What makes a match a great match?
Be it soccer, tennis, Starcraft or Dota 2, why some matches have this power of rendering us mesmerized in front of the monitors, controlling our heartbeats and making us cry of happiness or scream in pain? From where comes this power of irresistibly drawing our gaze towards them and keep hold of it so long that we forget time?
People usually measure the quality of a match by taking the teams participating and the production value into consideration. Our particular expectations also usually play a big role when determining which matches we want to watch and which we don't. I'm going to suggest that, while production value and our expectations plays a central role, the sensation of watching a great match doesn't come from outside of the match and the tension isn't produced by the expectation of a shocking event or a decisive turn in the history of what's happening. A classic tragedy like Antigona is interesting for spectators and compells them to watch, even though they know exactly how the play will end. The tension is created not by the questions of what is going to happen next, but by a balanced buildup.
The tension of a great match is determined more by the structures of the match itself than by the perspectives of what is going to happen next. That means the present and the presence are more important than the future in the buildup of a decisive match. The more equal the competitors are, the more stringent and rigorous are the rules to which the players must adhere. A common and trivialized thing like a mistake becomes a tragedy that makes the fans run the distance between Heaven and Hell in a second. The more equal the teams are, the more the forces keep each other in equilibrium, making a surprise result unlikely. A great match has the power of tying the spectator to the present. We live in a world that's obsessed with the past and the future: we're always trying to fix the past, always thinking on the future, and rarely we can stay only on the present.
The tension of a great match consists in the repose of the decision, the absence of the decision.
When we're captured by a great match, we stop thinking about ourselves. We think about something that's too large to place in words and to think in detail. Our thoughts stand still in wonder of something we can't fully understand. At the same time, a great match bring us close to things like omnipresence, eternal returning, recovery of balance, irreplaceability, concreteness, all together and at the same time. A great match carries endless symbolism.

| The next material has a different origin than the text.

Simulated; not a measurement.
{"formula": "InGa3N4", "space_group": "P3m1", "property": "point defect", "of": {"defect": "In on Ga's site", "site": ["Ga", "1b", "1/3", "2/3", 0.7387]}, "method": {"name": "r²SCAN supercell at one k-point, searched from several starting structures in PBEsol, corrected for its size, and set against HSE06's band edges", "program": "VASP 6.6.1, with our DFT code for the band edges and the permittivity, and pydefect 0.10.1 for the correction"}, "caution": "Some of these results are doubtful; see the notes after them.", "structure": {"cell": {"a": 3.267, "c": 10.718}, "sites": [["In", "1a", 0, 0, 0], ["Ga", "1a", 0, 0, 0.4997], ["Ga", "1b", "1/3", "2/3", 0.2605], ["Ga", "1b", "1/3", "2/3", 0.7387], ["N", "1a", 0, 0, 0.2031], ["N", "1a", 0, 0, 0.6814], ["N", "1b", "1/3", "2/3", 0.4422], ["N", "1b", "1/3", "2/3", 0.9181]], "relaxed_in": "r²SCAN", "starting_structure": "a calculated one from the Alexandria database"}, "values": {"host_band_gap_eV": 1.86, "stable_charges": [0], "transition_levels": [], "formation_energy_with_fermi_level_at_valence_band_top_eV": {"+1": 0.35, "0": 0.1}, "formation_energy_with_fermi_level_in_mid_gap_eV": 0.1, "growth_for_these_energies": {"chemical_potentials_from_elements_at_0_K_eV": {"In": 0.0, "Ga": -1.11}, "in_equilibrium_with": ["the phases into which the crystal would decompose, in its place", "elemental In", "solid GaN from the Materials Project", "solid InN from the Materials Project"]}}, "ground_state": {"method": "r²SCAN", "program": "our DFT code", "energy_above_hull_meV_per_atom": 64, "magnetic_order": "none"}, "notes_on_the_results": {"notes": ["Charges from +2 to −2 were calculated, in a supercell of 72 atoms whose images lie 9.8 Å apart. There, at one mean-value k-point, away from Γ, VASP relaxed 17 defect structures with PBEsol, and then, with r²SCAN, the best at each charge that the defect held. A relaxation stops, often at its first step in the second functional, once it is predicted to gain under 4 meV more in the first or 8 meV in the second, and that gain is counted. One that runs out of steps may have up to 50 meV left. The size correction (after Kumagai and Oba) uses a static permittivity of 10.8 to 11.2 by axis. Of three sites it is on the one that is lowest at a charge of 0, by 0.04 and 0.04 eV in PBEsol. Its other charges were started only there, and on another site its levels may differ.", "Aligned by the mean electrostatic potential, HSE06's valence-band top lies 0.54 eV below r²SCAN's, and its conduction-band bottom 0.26 eV above r²SCAN's, whose gap is 1.05 eV with the supercell's settings. Unless it is said below, a deep level stays put while those edges move, so its depth changes by that edge's shift.", "The defect is neutral at every Fermi level, with no level in the gap. No positive state was found to be stable in the gap (though the crossing (+1/0) lies only 0.25 eV inside the valence band).", "At a charge of 0, it has 4 N at 2.10 to 2.14 Å, where Ga had 4 N at 1.92 to 1.98 Å.", "By these energies the crystal can't form from N₂ at 1000 K and 1 bar (−1.03 eV for N), so, of the growths that its competing phases allow, the one that needs the least of that gas is taken, whether or not it is the best. These energies put the crystal 64 meV per atom above its competing phases of other formulas, so it is taken as level with them, which narrows the chemical potentials' range or fixes them.", "With the Fermi level at the valence-band top, the formation energy is 1.12 eV at a charge of +2. By these runs that charge is never stable, and in a larger cell the defect may not keep it.", "No growth is in equilibrium with so unstable a crystal. Its own atoms' chemical potentials are on average 0.06 eV higher than those that are used, and one element's may be many times that, which would shift the formation energies, but not the levels.", "At a charge of +1, where it isn't stable, the last carriers may be the band's own, which only so small a cell holds near the defect. An electron that might trap itself beside it wasn't sought. Only the nearest neighbours are listed, so longer bonds may be left out.", "The remaining notes are on the crystal's structure and ground state.", "At its size, the gap in r²SCAN is typically 20 to 40% too narrow, by our tests, and can be under half the real one."], "on_the_method": {"known_error": "This sort of defect wasn't checked systematically, but donors' levels deeper than 0.1 eV were 0.4 eV from measured ones on average, and anion vacancies' 0.6 eV; formation energies were 0.5 eV off for Schottky and Frenkel pairs, nearly all in halides, and a like calculation of neutral oxygen vacancies was 0.8 eV off."}}, "run_times": {"this_property": ["Our DFT code, r²SCAN single point (8 atoms, 144 k-points): 4 s on 4 vCPUs (AMD EPYC).", "Our DFT code, HSE06 single point (8 atoms, 192 k-points): 21 s on 16 vCPUs (AMD EPYC).", "Our DFT code, r²SCAN single point with band energies (8 atoms, 225 k-points, bands at 4 k-points): 5 s on 4 vCPUs (AMD EPYC).", "Our DFT code, r²SCAN DFPT Γ-point phonons, permittivity and Born charges with their ground state (8 atoms, 225 k-points, 972-point k-mesh for the density and further k-points of its own for the field's response): 68 s on 16 vCPUs (AMD EPYC).", "pydefect, finite-size charge corrections, 15 runs: 2 to 3 s each on 4 vCPUs (AMD EPYC), summing to 39 s.", "Its runs, timed or not, include those on the perfect crystal, and any on an element, but not those behind its hull of competing phases."]}}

Finally, a great match has the power of bringing people together. Suddenly, because of a great match, you have thousands of new brothers and sisters in a packed stadium, everyone singing with one voice. A great match always remind people of some words written in book 8 of the Nicomachean Ethics: "Friendship is most necessary with a view to living. For without friends no one would choose to live, though he had all other goods."
It's worth to notice how easy is to destroy the tension and no longer be part of a great match. It's really easy to dismiss all the story and the happening. Take The Play as an example: the match wasn't even finished and people were already dismissing it's story as a mistake by iG. Nelson Rodrigues, a great brazillian playwright, journalist and novelist call these people "Idiots of the objectivity," as they're incapable of taking part of the moment and are always trying to measure everything with alien notions.
So, in your opinion, what makes a match a great match?